Robust Neural Pruning with Gradient Sampling Optimization for Residual Neural Networks
Juyoung Yun
TL;DR
This paper tackles the challenge of maintaining accuracy during aggressive pruning of deep residual networks by proposing a gradient sampling optimization, StochGradAdam, integrated with Magnitude-Based Pruning. The method uses a stochastic gradient mask to compute sampled gradients $\phi_t = \Omega \nabla f_t(\theta)$ and updates parameters with $\theta_{t+1} = \theta_t - \mu \frac{\hat{m}_t}{\sqrt{\hat{v}_t} + \epsilon}$, while pruning weights via a percentile threshold $\psi = W_{\text{sorted}}\left(\left\lceil \frac{P}{100} |W| \right\rceil\right)$ so that $w' = 0$ if $|w| < \psi$. Across CIFAR-10 with ResNet-56/110/152, StochGradAdam consistently outperforms Adam, both before and after pruning, and maintains significantly higher post-pruning accuracies at 50% pruning (e.g., ResNet-56: $62.84\%$ vs $33.12\%$, ResNet-110: $76.67\%$ vs $44.85\%$, ResNet-152: $76.23\%$ vs $54.67\%$). These results suggest a practical route to robust, efficient networks suitable for resource-constrained environments, where gradient sampling contributes to better information retention during slimming.
Abstract
This research embarks on pioneering the integration of gradient sampling optimization techniques, particularly StochGradAdam, into the pruning process of neural networks.
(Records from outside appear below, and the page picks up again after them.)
Computed values

reduced-density amorphous InGaZnO4 (ρ = 5.53 g cm⁻³), In atom (bonded to 5 O; to 6 O without the defect; 2.62 Å from the defect) at an O vacancy (charge +2; the missing O was bonded to 2 In and 2 Ga; nearest metals In at 2.3 Å, Ga at 2.5 Å, In at 2.6 Å, Ga at 3.0 Å and Ga at 3.3 Å) by HSE06 on r²SCAN geometries (remark: such values missed their lab check, which had only other elements; a learned potential made the glass) -> QCC C_Q for In-115 151 MHz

Simulation summary

At the HSE06 hybrid DFT level, interstitial Mo in 4H-SiC [P63mc] (in its lowest form at each charge) (remark: the spin is unsure; not checked against measurements) shows a shift of the defect formation energy on -1.5% hydrostatic volume change, q = +2, Fermi level pinned at the valence band maximum of 316 meV, a shift of the defect formation energy on +1.5% hydrostatic volume change, q = +2, Fermi level pinned at the valence band maximum of -303 meV, a strain-induced shift in formation energy under -2% in-plane biaxial strain on (001), q = +2, EF = E_VBM of 1108 meV, a strain-induced shift in formation energy under +2% in-plane biaxial strain on (001), q = +2, EF = E_VBM of -698 meV, a change in defect formation energy at -1% strain under uniaxial stress along [100] for charge state +2, most favorable orientation, Fermi level at the VBM of 296 meV and a change in defect formation energy at +1% strain under uniaxial stress along [100] for charge state +2, most favorable orientation, Fermi level at the VBM of -136 meV.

{"compound": "rutile MoO₂", "space_group": "#136", "method": "r²SCAN+U", "rigidity modulus [GPa]": 100, "Young's modulus of elasticity [GPa]": 263}
{"compound": "Mg7B10O2", "space_group": "R-3m", "method": "r2SCAN", "bulk elastic modulus [GPa]": 155}
{"compound": "Ta₂VWSe₆", "space_group": "#182", "method": "HSE06", "computed electronic band gap [eV]": 1.13}
{"compound": "CdZn₂Sb₃", "space_group": "#14", "method": "r2SCAN", "V/N [A^3/atom]": 27.4}
{"compound": "pyrochlore WO₃", "experiment": "WO3 (P21/c): volume 13.22 Å³/atom (diffraction)", "method": "r2SCAN", "V/N [A^3/atom]": 16.8}
{"compound": "InGaSe₃", "space_group": "#169", "method": "evGW0", "computed electronic band gap [eV]": 2.72}
{"compound": "Ni₂GeTe₃", "space_group": "#4", "method": "r²SCAN+rVV10", "bulk elastic modulus [GPa]": 92}
{"compound": "W₅Mo₄Re₃C₁₂", "space_group": "#123", "method": "r2SCAN", "formation enthalpy [eV per atom]": 0.66}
Q: What does transition-state theory on rev-vdW-DF2//r²SCAN+rVV10 (no better than guessing on published processes) give for the initial uptake of MoCl5 after the inhibitor butanethiol (100 Pa; a layer with a one-molecule gap in each cell wherever it stays) on MoO₃ (amorphous, OH: 4.1 nm⁻², Mo native oxide model) vs SiO₂ (amorphous, OH: 4.1 nm⁻²) (precursor supplied at 10 Pa) (remark: this method missed its lab check on sticking probabilities; first steps on ideal surfaces, not a film's selectivity; one patch of a glass that a learned potential made; the slab has a lower form; this approach missed its lab check on selectivity; uptake on SiO2 may be too low; uptake on oxidised Mo is rough)?
A: The log10 of the uptake rate on oxidised Mo over that on SiO2 (400 °C) is 0.3.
Computed values

| Compound | Space group | Theory | Calculated electronic band gap [eV] | observed |
|---|---|---|---|---|
| ordered ZnTe0.25Se0.75 | I-42m | HSE06 hybrid DFT | 2.29 | - |
| Cu2ZnSiS4 | Pc | an optimally tuned hybrid with spin-orbit coupling | 3.35 | Cu2ZnSiS4 (α): band gap = 3.0 eV (approximate value) |
| Fe3Sn7 | Im-3m | r2SCAN meta-GGA | 0.00 | - |
| zinc-blende InP | F-43m | an optimally tuned hybrid with spin-orbit coupling | 1.39 | band gap = 1.35 eV (cubic (-43m)) |
| Bi6MoO12 | R-3 | HSE06 hybrid DFT | 2.70 | - |
| Ge5As2Te8 | C2 | HSE06 hybrid DFT | 0.51 | - |
| Ra12CaAu7 | R-3 | r2SCAN meta-GGA | 0.00 | - |
| AgCuZnSnTe4 | I-4 | HSE06 hybrid DFT | 0.50 | - |
| GdNi2Ge2 | I4/mmm | r2SCAN meta-GGA | 0.00 | - |
| Na2Ni2B12O21 | C2/c | r2SCAN meta-GGA | 2.95 | - |
| CuGeAsS | Pca21 | HSE06 hybrid DFT | 1.00 | - |
| Sr3Ge2O7 | P21/c | r2SCAN+rVV10 | 4.08 | - |
| Li4Sc2O5 | Cmmm | HSE06 hybrid DFT | 5.10 | - |
| Zn32Ta15SbO72 | P3 | HSE06 hybrid DFT | 4.74 | - |
| cubic Y2O3 | Ia-3 | an optimally tuned hybrid with spin-orbit coupling | 6.54 | band gap = 5.6 eV (approximate value) |
| BiAsS3 | Pnma | HSE06 hybrid DFT | 1.62 | - |
| Zn15RuO16 | P1 | r2SCAN meta-GGA | 0.00 | - |
| Mg3ZnTe4 | I-42m | HSE06 hybrid DFT | 2.92 | - |
| Ba11Sr4LaO16 | I4/mmm | r2SCAN0 | 0.00 | - |
| AgCu2AsS4 | I-42m | HSE06 hybrid DFT | 1.20 | - |
| Sr8Ca15YSb16 | Cm | HSEsol | 0.00 | - |
| KGdPdO3 | C2/m | HSE06 hybrid DFT | 2.42 | - |
| Cu3InO6 | Cmmm | r2SCAN meta-GGA | 0.46 | - |
| 9R-BaMnO3 | R-3m | r2SCAN+U | 2.37 | - |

DFT results

thermal ALD of NbSi₂ on Si-terminated NbSi₂(101̄2) using Nb(CH₃O)₅ and then Si₃H₈, doses: 10 Pa for 2 s then 100 Pa for 10 s, with 5 s purges / a mean-field microkinetic model on RPBE//rev-vdW-DF2 (worse than guessing on published processes) (remark: this model missed its lab check; growth from the precursor alone may be false; the model has no sink for the precursor's carbon, so any that stays limits growth; saturation is unsure, as dense layers rebuild the surface; no growth of NbSi2; that may be false, as this functional puts deposition too far uphill) / net Nb growth per cycle at 400 °C: 0.00 atoms/nm² / net Si growth per cycle at 400 °C: 0.00 atoms/nm²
Computed values

Formula  Symmetry  System  Functional  Remark  Result  measured
orthorhombic AgCu  Cmmm  -  DFT (r2SCAN)  -  density of states N(E) averaged over approximately EF ± 0.2 eV 0.274 states/eV per atom  -
hexagonal Hf6Zr2Mn  P-62m  yttrium incorporated on the zirconium sublattice (Y_{Zr}), site fraction 1/6  DFT (PBEsol)  -  density of states N(E) averaged over approximately EF ± 0.4 eV 1.138 states/eV per atom  -
bixbyite In2O3  Ia-3  Mn substituting for In (site 1 of 2), 1 in 16  DFT (r2SCAN)  -  total spin magnetic moment of the cell 4 μ_B; maximum local spin moment 3.548 μ_B  -
tetragonal Sr2Fe2OSe2F2  I4/mmm  (100) surface plane, 6.0 Å thick layer  DFT (PBEsol)  -  density of states N(E) averaged over approximately EF ± 0.2 eV 0.480 states/eV per atom; near-EF spin polarization -57.81 %; maximum local spin moment 3.052 μ_B  -
monoclinic Ba4Au3  C2/m  -  PBEsol+D3(BJ)  doubtful: it includes the strain energy of another functional's geometry  formation energy per atom -0.44 eV atom⁻¹  -
trigonal CdHgTe2  P3m1  (11-20) surface plane, 6.9 Å thick layer  DFT (r2SCAN)  -  ionization potential (IP) 5.51 eV  -
triclinic KCr3O8  P-1  neutral missing chromium atom (V_{Cr}) (4-fold site), pure-element reservoirs, 36-atom supercell  hybrid DFT (HSE06)  -  E_form 9.38 eV  -
orthorhombic KAuSe  Cmcm  (100) surface plane, 9.7 Å thick layer  DFT (PBEsol)  -  ionization potential (IP) 4.38 eV  -
monoclinic In3Al2N3P2  Cm  -  PET-MAD-S 1.6 (machine-learned potential)  -  bulk modulus B0 113 GPa  -
monoclinic HfSnS2Se2  C2/m  antimony incorporated on the tin sublattice (Sb_{Sn}) (next to 4 S and 2 Se), site fraction 1/4  rVV10  doubtful: it relaxed to a cell whose proportions differ from the given one's by over 8%  total spin magnetic moment of the cell 0.553 μ_B; maximum local spin moment 0.068 μ_B  -
monoclinic CuAlSSe  Cc  (010) surface plane, 3.8 Å thick layer  HISS  -  theoretical Eg 4.14 eV  -
orthorhombic CdZnS2  Pna21  (100) surface plane, 10.2 Å thick layer  hybrid DFT (HSE06)  -  theoretical Eg 2.82 eV  -
BaAu3Ge  P4/nmm  -  DFT (LDA)  -  density of states N(E) averaged over approximately EF ± 0.4 eV 0.361 states/eV per atom  -
hexagonal Mg2Cu3Ge  P63/mmc  lithium incorporated on the magnesium sublattice (Li_{Mg}), site fraction 1/12  DFT (r2SCAN)  -  lattice constant a 5.012 angstrom; unit cell dimension c 7.955 angstrom; average nearest-neighbor distance at the 16-coordinate dopant site 2.926 angstrom; relative change in mean atomic volume -0.448 %  -
tetragonal MgHfZr6  P4/mmm  neutral zirconium-on-hafnium antisite defect (Zr_{Hf}), pure-element reservoirs, 32-atom supercell  r2SCAN-L  doubtful: it includes the strain energy of another functional's geometry  E_form 0.02 eV  -
GeSe  R-3m  -  rVV10  -  lattice constant a 3.859 angstrom; unit cell dimension c 23.54 angstrom; mass per unit volume 4.976 g/cm3; average nearest-neighbor distance 2.609 angstrom; average distance between Se and its 3 nearest neighbours 2.609 angstrom  GeSe (orthorhombic, Pnma): density = 5.6 g/cm³ (298 K)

Our main objective is to address the significant challenge of maintaining accuracy in pruned neural models, critical in resource-constrained scenarios. Through extensive experimentation, we demonstrate that gradient sampling significantly preserves accuracy during and after the pruning process compared to traditional optimization methods. Our study highlights the pivotal role of gradient sampling in robust learning and maintaining crucial information post substantial model simplification. The results across CIFAR-10 datasets and residual neural architectures validate the versatility and effectiveness of our approach. This work presents a promising direction for developing efficient neural networks without compromising performance, even in environments with limited computational resources.